Reading various responses and closer inspection of the article made me realize that it seems what is described is more along the lines of a Natural Transformation[1] where the functors are endomorphic[2].

1 - http://www.worldwizzy.com/library/Natural_transformation

2 - https://en.wikipedia.org/wiki/Endomorphism

The author seems to be getting at something very similar to the notion of "bidirectional programming" [1][2]. It's a concept that's closely related to the indispensable "lens" library in Haskell [3].

[1] http://www.cis.upenn.edu/~bcpierce/papers/lenses-etapsslides...

[2] http://www.janis-voigtlaender.eu/papers/ThreeComplementaryAp...

[3] https://github.com/ekmett/lens

While I definitely see your point of the concept being closely related to lenses, a key differentiator to me is the incorporation of invoking a functor with the "read part" of a lens and then submitting the result to the "write part."

It's almost like a marriage of Applicative Functor[1] with Lens in a squint-your-eyes-and-tilt-your-head kind of way.

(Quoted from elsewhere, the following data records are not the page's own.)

Relaxed structures: P4/mmm TiAl(101) on R3c BiAlO3(11-20)

6 cells of TiAl(101) on 2 of BiAlO3(11-20), with [010] along [1-10-1]; the film is strained by +2.6% and −4.0% in the plane and +0.7% along its normal. The learned potential PET-MAD placed the film on the substrate, for up to three pairs of terminations. DFT then relaxed up to 6 Å on each side of the interface, with the rest of the substrate held and the rest of the film rigid, and the same atoms of each slab alone.

The strained slab of P4/mmm TiAl(101) alone (30 Al and 30 Ti atoms), relaxed in r2SCAN+rVV10:
60
Lattice="5.3878 0 0 0.1457 15.1867 0 0 0 23.04" pbc="T T F"
Al 1.015 2.927 6.805
Al 3.709 2.927 6.805
Al 1.063 7.989 6.806
Al 3.757 7.989 6.804
Al 1.112 13.052 6.805
Al 3.806 13.051 6.804
Ti 2.334 0.385 6.954
Ti 5.027 0.385 6.954
Ti 2.383 5.447 6.954
Ti 5.075 5.447 6.954
Ti 2.432 10.509 6.954
Ti 5.123 10.509 6.954
Ti 2.365 1.969 9.219
Ti 5.059 1.969 9.219
Al 1.041 4.484 9.197
Al 3.735 4.484 9.197
Ti 2.414 7.032 9.219
Ti 5.108 7.032 9.219
Al 1.09 9.547 9.196
Al 3.784 9.546 9.197
Ti 2.462 12.094 9.219
Ti 5.156 12.094 9.219
Al 1.138 14.609 9.197
Al 3.832 14.609 9.197
Al 1.022 1.001 11.518
Al 3.716 1.001 11.518
Ti 2.394 3.532 11.518
Ti 5.087 3.532 11.518
Al 1.071 6.063 11.518
Al 3.765 6.063 11.518
Ti 2.442 8.594 11.518
Ti 5.136 8.594 11.518
Al 1.119 11.125 11.518
Al 3.813 11.125 11.518
Ti 2.491 13.656 11.518
Ti 5.185 13.656 11.518
Ti 2.369 0.076 13.817
Ti 5.063 0.076 13.817
Al 1.049 2.606 13.847
Al 3.743 2.606 13.847
Ti 2.417 5.138 13.817
Ti 5.111 5.138 13.817
Al 1.098 7.668 13.847
Al 3.792 7.668 13.847
Ti 2.466 10.2 13.817
Ti 5.16 10.2 13.817
Al 1.147 12.73 13.847
Al 3.84 12.73 13.847
Ti 2.4 1.674 16.11
Ti 5.094 1.674 16.11
Ti 2.449 6.736 16.11
Ti 5.143 6.736 16.11
Ti 2.497 11.798 16.11
Ti 5.191 11.798 16.11
Al 1.073 4.187 16.228
Al 3.767 4.187 16.228
Al 1.122 9.249 16.228
Al 3.816 9.249 16.228
Al 1.17 14.311 16.228
Al 3.864 14.311 16.228

The interface (58 Al, 28 Bi, 84 O and 30 Ti atoms), relaxed in r2SCAN+rVV10:
200
Lattice="5.3878 0 0 0.1457 15.1867 0 0 0 43.2" pbc="T T F"
O 2.088 2.393 6.861
O 2.161 9.986 6.861
O 1.519 5.845 7.042
O 1.592 13.439 7.042
O 3.318 0.109 7.716
Bi 0.89 3.89 7.651
O 3.391 7.702 7.716
Bi 0.962 11.484 7.651
Bi 0.171 0.002 8.099
Bi 0.243 7.596 8.099
Al 3.016 1.836 8.247
Al 3.089 9.429 8.247
Al 2.897 6.042 8.297
Al 2.97 13.635 8.297
O 2.832 4.226 8.562
O 2.904 11.819 8.562
O 4.528 1.928 9.241
O 4.601 9.522 9.241
O 4.516 6.167 9.364
O 4.589 13.76 9.364
O 1.822 1.906 9.615
O 1.698 6.447 9.57
O 1.895 9.5 9.615
O 1.771 14.04 9.57
O 0.555 4.067 10.559
O 0.628 11.661 10.559
Al 0.255 2.152 10.731
Al 0.328 9.745 10.731
Al 0.34 5.932 10.815
Al 0.413 13.526 10.815
Bi 2.764 3.925 10.863
Bi 2.837 11.519 10.863
Bi 2.682 0.223 11
Bi 2.755 7.816 11
O 0.401 0.295 11.166
O 0.474 7.888 11.166
O 4.4 2.397 12.107
O 1.914 5.855 12.054
O 4.472 9.991 12.107
O 1.987 13.449 12.054
O 1.726 2.326 12.206
O 1.799 9.92 12.206
O 4.619 5.865 12.333
O 4.691 13.458 12.333
O 3.153 0.262 13.308
O 3.225 7.855 13.308
Bi 0.063 0.044 13.522
Al 3.023 2.116 13.522
Bi 0.099 3.841 13.522
Al 3.06 5.913 13.522
Bi 0.136 7.637 13.522
Al 3.096 9.71 13.522
Bi 0.172 11.434 13.522
Al 3.133 13.506 13.522
O 3.189 4.058 13.736
O 3.262 11.652 13.736
O 4.582 2.068 14.71
O 4.655 9.661 14.71
O 1.712 6.168 14.795
O 1.785 13.762 14.795
O 4.406 6.168 14.924
O 4.479 13.762 14.924
O 1.888 2.068 15.009
O 1.961 9.661 15.009
O 0.495 4.058 15.983
O 0.568 11.652 15.983
Bi 2.757 0.044 16.197
Al 0.33 2.116 16.197
Bi 2.793 3.841 16.197
Al 0.366 5.913 16.197
Bi 2.829 7.637 16.197
Al 0.402 9.71 16.197
Bi 2.866 11.434 16.197
Al 0.439 13.506 16.197
O 0.459 0.262 16.411
O 0.532 7.855 16.411
O 1.925 5.865 17.386
O 1.997 13.458 17.386
O 4.37 2.372 17.47
O 4.442 9.965 17.47
O 1.676 2.372 17.6
O 1.748 9.965 17.6
O 4.619 5.865 17.684
O 4.691 13.458 17.684
O 3.153 0.262 18.659
O 3.225 7.855 18.659
Bi 0.063 0.044 18.873
Al 3.023 2.116 18.873
Bi 0.099 3.841 18.873
Al 3.06 5.913 18.873
Bi 0.136 7.637 18.873
Al 3.096 9.71 18.873
Bi 0.172 11.434 18.873
Al 3.133 13.506 18.873
O 3.189 4.058 19.087
O 3.262 11.652 19.087
O 4.674 9.679 20.039
O 4.561 2.078 20.065
O 1.771 6.062 20.198
O 4.437 6.135 20.238
O 1.802 13.763 20.17
O 1.859 2.075 20.317
O 4.481 13.775 20.251
O 1.991 9.699 20.369
O 0.48 4.036 21.35
O 0.526 11.672 21.314
Bi 2.746 0.098 21.43
Bi 2.686 3.959 21.448
Bi 2.743 7.687 21.544
Bi 2.837 11.394 21.518
O 0.433 0.259 21.641
Al 0.293 2.158 21.564
Al 0.262 5.942 21.635
O 0.523 7.868 21.629
Al 0.305 9.733 21.642
Al 0.388 13.485 21.577
O 1.78 5.878 22.773
O 4.261 9.938 22.753
O 1.712 2.136 22.896
O 4.404 2.066 22.905
O 1.665 9.951 22.939
O 1.896 13.644 22.88
O 4.454 5.87 23.001
O 4.572 13.648 23.011
Bi 0.162 0.288 23.915
Al 2.993 5.86 24.049
O 3.256 7.863 24.015
Al 3.002 2.189 24.107
Al 3.007 9.724 24.066
Al 3.135 13.527 24.167
O 3.45 0.296 24.443
O 3.132 4.031 24.426
Bi 5.407 7.666 24.544
O 3.239 11.646 24.62
Bi 0.242 11.61 24.745
Bi 0.141 3.994 24.826
O 2.168 1.753 25.788
O 2.377 6.288 25.788
O 2.326 14.056 25.831
O 2.378 9.407 25.865
Ti 3.52 0.341 26.551
Al 2.396 7.859 26.907
Ti 3.702 10.522 26.928
Ti 0.972 0.392 26.992
Ti 3.607 5.375 27.074
Ti 0.92 5.493 27.098
Ti 1.005 10.427 27.147
Al 4.913 2.843 27.243
Al 2.19 2.946 27.165
Al 2.313 12.855 27.159
Al 5.051 13.022 27.177
Al 5.021 7.968 27.287
Al 2.383 14.618 29.327
Al 5.067 14.641 29.324
Ti 0.892 1.948 29.442
Ti 3.565 1.923 29.361
Al 2.278 4.498 29.404
Al 4.979 4.495 29.396
Ti 3.652 7.034 29.357
Ti 1 7.074 29.386
Al 2.357 9.569 29.396
Al 5.034 9.579 29.412
Ti 0.995 12.133 29.436
Ti 3.694 12.074 29.363
Al 2.267 1.018 31.707
Al 4.961 1.018 31.707
Ti 0.945 3.549 31.707
Ti 3.639 3.549 31.707
Al 2.316 6.08 31.707
Al 5.01 6.08 31.707
Ti 0.993 8.611 31.707
Ti 3.687 8.611 31.707
Al 2.364 11.142 31.707
Al 5.058 11.142 31.707
Ti 1.042 13.673 31.707
Ti 3.736 13.673 31.707
Ti 0.92 0.093 34.006
Ti 3.614 0.093 34.006
Al 2.294 2.623 34.035
Al 4.988 2.623 34.035
Ti 0.969 5.155 34.006
Ti 3.662 5.155 34.006
Al 2.343 7.685 34.035
Al 5.037 7.685 34.035
Ti 1.017 10.217 34.006
Ti 3.711 10.217 34.006
Al 2.392 12.747 34.035
Al 5.085 12.747 34.035
Ti 0.951 1.691 36.299
Ti 3.645 1.691 36.299
Ti 1 6.753 36.299
Ti 3.694 6.753 36.299
Ti 1.048 11.815 36.299
Ti 3.742 11.815 36.299
Al 2.318 4.204 36.417
Al 5.012 4.204 36.417
Al 2.367 9.266 36.417
Al 5.061 9.266 36.417
Al 2.415 14.328 36.417
Al 5.109 14.328 36.417

The interface (58 Al, 28 Bi, 84 O and 30 Ti atoms), relaxed in r2SCAN+rVV10:
200
Lattice="5.3878 0 0 0.1457 15.1867 0 0 0 43.2" pbc="T T F"
O 4.513 5.861 6.715
O 4.586 13.454 6.715
O 1.227 2.212 6.871
O 1.3 9.806 6.871
Bi 5.332 0.047 7.617
O 3.182 0.384 7.587
Bi 5.405 7.64 7.617
O 3.254 7.977 7.587
Bi 0.197 3.829 7.835
Bi 0.27 11.422 7.835
Al 2.711 2.104 7.91
O 3.005 3.985 7.931
Al 2.784 9.697 7.91
O 3.078 11.578 7.931
Al 3.206 5.832 7.956
Al 3.279 13.426 7.956
O 4.566 2.132 8.95
O 1.723 6.189 8.996
O 4.638 9.725 8.95
O 1.796 13.782 8.996
O 4.385 6.183 9.314
O 4.458 13.777 9.314
O 1.884 2.035 9.496
O 1.957 9.628 9.496
O 0.515 4.073 10.263
O 0.588 11.667 10.263
Bi 2.764 0.033 10.51
Al 0.294 2.102 10.501
Al 0.363 5.932 10.512
Bi 2.837 7.627 10.51
Al 0.367 9.695 10.501
Al 0.436 13.525 10.512
Bi 2.787 3.825 10.581
Bi 2.86 11.419 10.581
O 0.445 0.254 10.759
O 0.518 7.848 10.759
O 1.926 5.852 11.69
O 1.999 13.445 11.69
O 4.35 2.374 11.779
O 4.423 9.967 11.779
O 1.647 2.416 11.977
O 4.619 5.865 12.016
O 1.72 10.009 11.977
O 4.691 13.458 12.016
O 3.153 0.262 12.991
O 3.225 7.855 12.991
Bi 0.063 0.044 13.204
Al 3.023 2.116 13.204
Bi 0.099 3.841 13.204
Al 3.06 5.913 13.204
Bi 0.136 7.637 13.204
Al 3.096 9.71 13.204
Bi 0.172 11.434 13.204
Al 3.133 13.506 13.204
O 3.189 4.058 13.418
O 3.262 11.652 13.418
O 4.582 2.068 14.393
O 4.655 9.661 14.393
O 1.712 6.168 14.478
O 1.785 13.762 14.478
O 4.406 6.168 14.607
O 4.479 13.762 14.607
O 1.888 2.068 14.691
O 1.961 9.661 14.691
O 0.495 4.058 15.666
O 0.568 11.652 15.666
Bi 2.757 0.044 15.88
Al 0.33 2.116 15.88
Bi 2.793 3.841 15.88
Al 0.366 5.913 15.88
Bi 2.829 7.637 15.88
Al 0.402 9.71 15.88
Bi 2.866 11.434 15.88
Al 0.439 13.506 15.88
O 0.459 0.262 16.094
O 0.532 7.855 16.094
O 1.925 5.865 17.069
O 1.997 13.458 17.069
O 4.37 2.372 17.153
O 4.442 9.965 17.153
O 1.676 2.372 17.283
O 1.748 9.965 17.283
O 4.619 5.865 17.367
O 4.691 13.458 17.367
O 3.153 0.262 18.342
O 3.225 7.855 18.342
Bi 0.063 0.044 18.556
Al 3.023 2.116 18.556
Bi 0.099 3.841 18.556
Al 3.06 5.913 18.556
Bi 0.136 7.637 18.556
Al 3.096 9.71 18.556
Bi 0.172 11.434 18.556
Al 3.133 13.506 18.556
O 3.189 4.058 18.77
O 3.262 11.652 18.77
O 4.531 2.018 19.73
O 4.695 9.655 19.758
O 4.505 6.134 19.864
O 1.815 13.757 19.869
O 4.484 13.792 19.926
O 1.826 2.037 19.964
O 1.861 5.978 19.986
O 2.002 9.717 20.084
Bi 2.767 0.19 20.974
O 0.39 3.99 20.955
Bi 2.665 4.141 21.143
O 0.478 11.719 21.086
Al 0.307 2.158 21.179
O 0.473 0.287 21.312
Bi 2.76 7.678 21.26
Bi 2.743 11.367 21.276
Al 0.38 13.55 21.254
Al 0.172 5.912 21.379
O 0.551 7.814 21.371
Al 0.234 9.693 21.446
O 4.128 5.765 22.445
O 4.143 9.846 22.515
O 4.462 1.97 22.571
O 1.689 2.082 22.645
O 1.531 5.534 22.595
O 1.868 13.824 22.639
O 1.591 10.036 22.697
O 4.564 13.9 22.673
Bi 0.318 0.376 23.567
Al 3.111 2.231 23.648
O 2.741 7.627 23.572
Al 2.884 9.347 23.684
Al 2.873 5.802 23.752
Al 3.204 13.896 23.773
O 3.264 3.921 24.141
O 3.172 0.487 24.418
Bi 0.148 4.327 24.672
O 3.148 12.473 24.811
Bi 5.407 7.671 24.891
Bi 0.399 12.153 24.992
O 2.7 9.616 25.442
O 2.428 5.913 25.543
O 4.748 1.954 26.004
Ti 3.182 11.263 26.243
O 1.754 14.973 26.323
Ti 3.231 0.817 26.524
Ti 0.793 5.965 27.027
Al 2.012 8.684 26.988
Ti 3.461 6.001 27.079
Ti 0.5 1.012 27.295
Al 1.973 3.341 27.285
Al 4.662 3.405 27.29
Al 1.906 13.483 27.348
Al 4.726 8.599 27.359
Al 4.626 13.602 27.351
Ti 0.501 11.164 27.468
Al 2.017 5.03 29.448
Ti 3.313 12.595 29.444
Al 4.568 0.001 29.507
Ti 3.296 2.452 29.49
Al 4.711 5.066 29.504
Ti 0.665 7.604 29.51
Ti 3.339 7.553 29.495
Al 2.014 10.114 29.465
Ti 0.601 2.536 29.611
Al 4.673 10.12 29.609
Ti 0.621 12.748 29.637
Al 2.047 15.171 29.579
Al 1.945 1.574 31.855
Al 4.639 1.574 31.855
Ti 0.622 4.105 31.855
Ti 3.316 4.105 31.855
Al 1.993 6.636 31.855
Al 4.687 6.636 31.855
Ti 0.671 9.167 31.855
Ti 3.364 9.167 31.855
Al 2.042 11.698 31.855
Al 4.736 11.698 31.855
Ti 0.719 14.229 31.855
Ti 3.413 14.229 31.855
Ti 0.597 0.649 34.154
Ti 3.291 0.649 34.154
Al 1.972 3.179 34.184
Al 4.666 3.179 34.184
Ti 0.646 5.712 34.154
Ti 3.34 5.712 34.154
Al 2.02 8.241 34.184
Al 4.714 8.241 34.184
Ti 0.694 10.774 34.154
Ti 3.388 10.774 34.154
Al 2.069 13.303 34.184
Al 4.763 13.303 34.184
Ti 0.629 2.247 36.447
Ti 3.322 2.247 36.447
Ti 0.677 7.309 36.447
Ti 3.371 7.309 36.447
Ti 0.726 12.372 36.447
Ti 3.42 12.372 36.447
Al 1.995 4.76 36.565
Al 4.689 4.76 36.565
Al 2.044 9.822 36.565
Al 4.738 9.822 36.565
Al 2.093 14.884 36.565
Al 4.787 14.884 36.565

1 - https://wiki.haskell.org/Applicative_functor

A natural transformation between endofunctors? How exactly? That's just a family of functions

    µ : F(x) -> G(x)
such that for all (f : x -> y), (F(f);µ == µ;G(f)). I don't see how that's capturing anything interesting here. If µ were a natural isomorphism with inverse µ- then there'd be laws like (F(f) == µ;G(f);µ-), but this exactly involves introducing an inverse so the natural transformation didn't buy much.
I thought of endofunctors due to morphisms remaining in the same domain (satisfying the homogeneous domain/codomain requirement of natural transformations), though perhaps a better description would have been to constrain the functors to injective arrows instead.